Transportation in France relies on one of the densest networks in the world with 146 km of road and 6.2 km of rail lines per 100 km2. It is built as a web with Paris at its center.[1]


France has a system of large, navigable rivers, such as the Loire, Seine and Rhône that cross the country.

The first important human improvements were the Roman roads linking major settlements and providing quick passage for marching armies.

All through the Middle Ages improvements were few and second rate. Transport became slow and awkward to use. The early modern period saw great improvements. There was a very quick production of canals connecting rivers. It also saw great changes in oceanic shipping. Rather than expensive galleys, wind powered ships that were much faster and had more room for cargo became popular for coastal trade. Transatlantic shipping with the New World turned cities such as Nantes, Bordeaux, Cherbourg-Octeville and Le Havre into major ports.


File:Carte TGV.svg
TGV Network:
• red and blue: high-speed lines
• black: normal lines used by TGVs
• dotted lines: planned for 2009

There is a total of 9,501 kilometres (5,904 mi) of railway in France, mostly operated by SNCF, the French national railway company. The French railways are subsidised by the state, receiving €13.2 billion in 2013.[2] However, the railway system is a small portion of total travel, accounting for less than 10% of passenger travel.[3]

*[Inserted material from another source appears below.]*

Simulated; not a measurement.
{"formula": "C12H15ClFN", "space_group": "P2_1", "property": "band gap", "method": {"name": "HSE06, without phonons or spin–orbit coupling, but for the values that name the coupling", "program": "dft", "known_error": "In our tests on crystals of molecules or rare-gas atoms, HSE06's gap was 2 to 4.6 eV narrower than our G₀W₀'s and 3.8 narrower than one measured band gap, though 0.3 above one edge of absorption."}, "notes": ["HSE06's band edges were sought on its k-mesh, at points where the ground state's bands lie at or near their edges, and where its own levels pointed to a narrower gap. So a place that symmetry doesn't fix is usually taken from those bands, and is only rough.", "Coordinates of k are in the reciprocal axes of the conventional cell."], "caution": "The crystal's structure or ground state is in some doubt; see the notes after the results.", "structure": {"cell": {"a": 7.201, "b": 7.149, "c": 11.795, "beta": 106.41}, "sites": [["C", "2a", -0.0078, 0, 0.3156], ["C", "2a", 0.0967, 0.5904, 0.805], ["C", "2a", 0.1079, 0.5277, 0.4972], ["C", "2a", 0.1526, 0.4731, 0.6153], ["C", "2a", 0.1622, 0.7905, 0.7988], ["C", "2a", 0.2376, 0.4993, 0.431], ["C", "2a", 0.2258, 0.1866, 0.1619], ["C", "2a", 0.3317, 0.3887, 0.6664], ["C", "2a", 0.3338, 0.1727, 0.0757], ["C", "2a", 0.4136, 0.4161, 0.4851], ["C", "2a", 0.4638, 0.3602, 0.6021], ["C", "2a", 0.4229, 0.1629, 0.0036], ["H", "2a", 0.0309, 0.0932, 0.544], ["H", "2a", -0.0311, 0.1156, 0.0349], ["H", "2a", 0.0456, 0.8779, 0.7462], ["H", "2a", 0.0529, 0.8641, 0.3016], ["H", "2a", 0.0825, 0.9357, 0.1179], ["H", "2a", 0.1119, 0.0857, 0.3678], ["H", "2a", 0.2196, 0.5065, 0.8551], ["H", "2a", 0.2168, 0.8513, 0.8868], ["H", "2a", 0.2056, 0.5431, 0.3395], ["H", "2a", 0.2793, 0.7927, 0.757], ["H", "2a", 0.1897, 0.3328, 0.1725], ["H", "2a", 0.3717, 0.3426, 0.7578], ["H", "2a", 0.3105, 0.1316, 0.2473], ["H", "2a", 0.3984, 0.7941, 0.3575], ["H", "2a", 0.4895, 0.6537, 0.0562], ["N", "2a", 0.0426, 0.0761, 0.1214], ["Cl", "2a", 0.2017, 0.6748, 0.1321], ["F", "2a", 0.4593, 0.8889, 0.5786]], "relaxed_in": "r²SCAN+rVV10", "starting_structure": "a measured one from the Crystallography Open Database"}, "values": {"band_gap_eV": 5.12, "gap_type": "indirect", "valence_top_at": "Γ", "conduction_bottom_at": "zone-boundary point k = (0.5, 0, −0.5)", "least_direct_gap_eV": 5.28, "least_direct_gap_at": "near k = (0.37, 0, −0.53)", "band_gap_with_spin_orbit_eV": 5.12}, "ground_state": {"method": "r²SCAN+rVV10", "program": "dft", "energy_above_hull_meV_per_atom": 219, "band_gap_eV": 4.29, "magnetic_order": "none"}, "notes_on_the_results": {"notes": ["Spin–orbit coupling doesn't change the gap in r²SCAN on this structure, and so is taken not to change HSE06's.", "The remaining notes are on the crystal's structure and ground state.", "The crystal's relaxation moved far from the starting structure.", "Its volume ends 8% smaller than in the measured structure from which it began. The calculation leaves out thermal and zero-point expansion."]}, "run_times": {"this_property": ["HSE06 single point with band energies (60 atoms, 12 k-points, bands at 7 k-points): 37 s on 16 vCPUs (AMD EPYC).", "r²SCAN single point, 2 runs (60 atoms): 10 s (24 k-points) and 13 s (80 k-points) on 16 vCPUs (AMD EPYC).", "r²SCAN single point with band energies, 3 runs (60 atoms, 24 k-points): from 11 s (bands at 22 k-points) to 37 s (bands at 32 k-points) on 16 vCPUs, summing to 73 s.", "r²SCAN+SOC single point with band energies (60 atoms, 24 k-points, with a search for the band edges over many further k-points): 84 s on 16 vCPUs (AMD EPYC).", "Together these used 58 vCPU-minutes.", "Of these, the runs added for a study of the band edges with spin–orbit coupling (methods run: r²SCAN, r²SCAN+SOC) used 48 vCPU-minutes.", "A calculation may also rest on runs that weren't added for it."]}}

From 2013 onwards, a newly constructed set of high-speed Lignes à Grande Vitesse (LGV) lines linked France's most populous areas with the capital, starting with Paris-Lyon. In 1994, the Channel Tunnel opened, connecting France and Great Britain by rail under the English Channel. The TGV has set many world speed records, the most recent on 3 April 2007, when a new version of the TGV dubbed the V150 with larger wheels than the usual TGV, and a stronger 25,000 hp (18,600 kW) engine, broke the world speed record for conventional rail trains, reaching 574.8 km/h (357.2 mph).[4]

Trains, unlike road traffic, drive on the left (except in Alsace-Moselle). Metro and tramway services are not thought of as trains and usually follow road traffic in driving on the right (except the Lyon Metro).

Metros (rapid transit)

Six cities in France currently have metro (rapid transit) service. Full metro systems are in operation in Paris (16 lines), Lyon (4 lines) and Marseille (2 lines). Light metro (VAL-type) systems are in use in Lille (2 lines), Toulouse (2 lines) and Rennes (1 line).


In spite of the closure of most of France's tram systems in earlier years, a fast-growing number of France's major cities have modern tram or light rail networks, including Paris, Lyon (Lyon having the biggest one), Toulouse, Montpellier, Saint-Étienne, Strasbourg and Nantes. Recently the tram has seen a very big revival with many experiments such as ground level power supply in Bordeaux, or trolleybuses pretending to be trams in Nancy.[5]

This way of travelling started disappearing in France at the end of the 1930s. Only Lille, Marseille and Saint-Étienne have never given up their tram systems. Since the 1980s, several cities have re-introduced it.

The following French towns and cities run light rail or tram systems:

Tram systems are planned or under construction in Dijon, Le Havre, Tours, and Fort-de-France.

A section of APS track in Bordeaux with powered and neutral sections

The revival of tram networks in France has brought about a number of technical developments both in the traction systems and in the styling of the cars:

APS third rail: The ground-level power supply system known as APS or Alimentation par le sol uses a third rail placed between the running rails, divided electrically into eight-metre segments with three metre neutral sections between. Each tram has two power collection skates, next to which are antennas that send radio signals to energise the power rail segments as the tram passes over them. At any one time no more than two consecutive segments under the tram should actually be live. Alstrom developed the system primarily to avoid intrusive power supply cables in sensitive area of the old city of Bordeaux.[6]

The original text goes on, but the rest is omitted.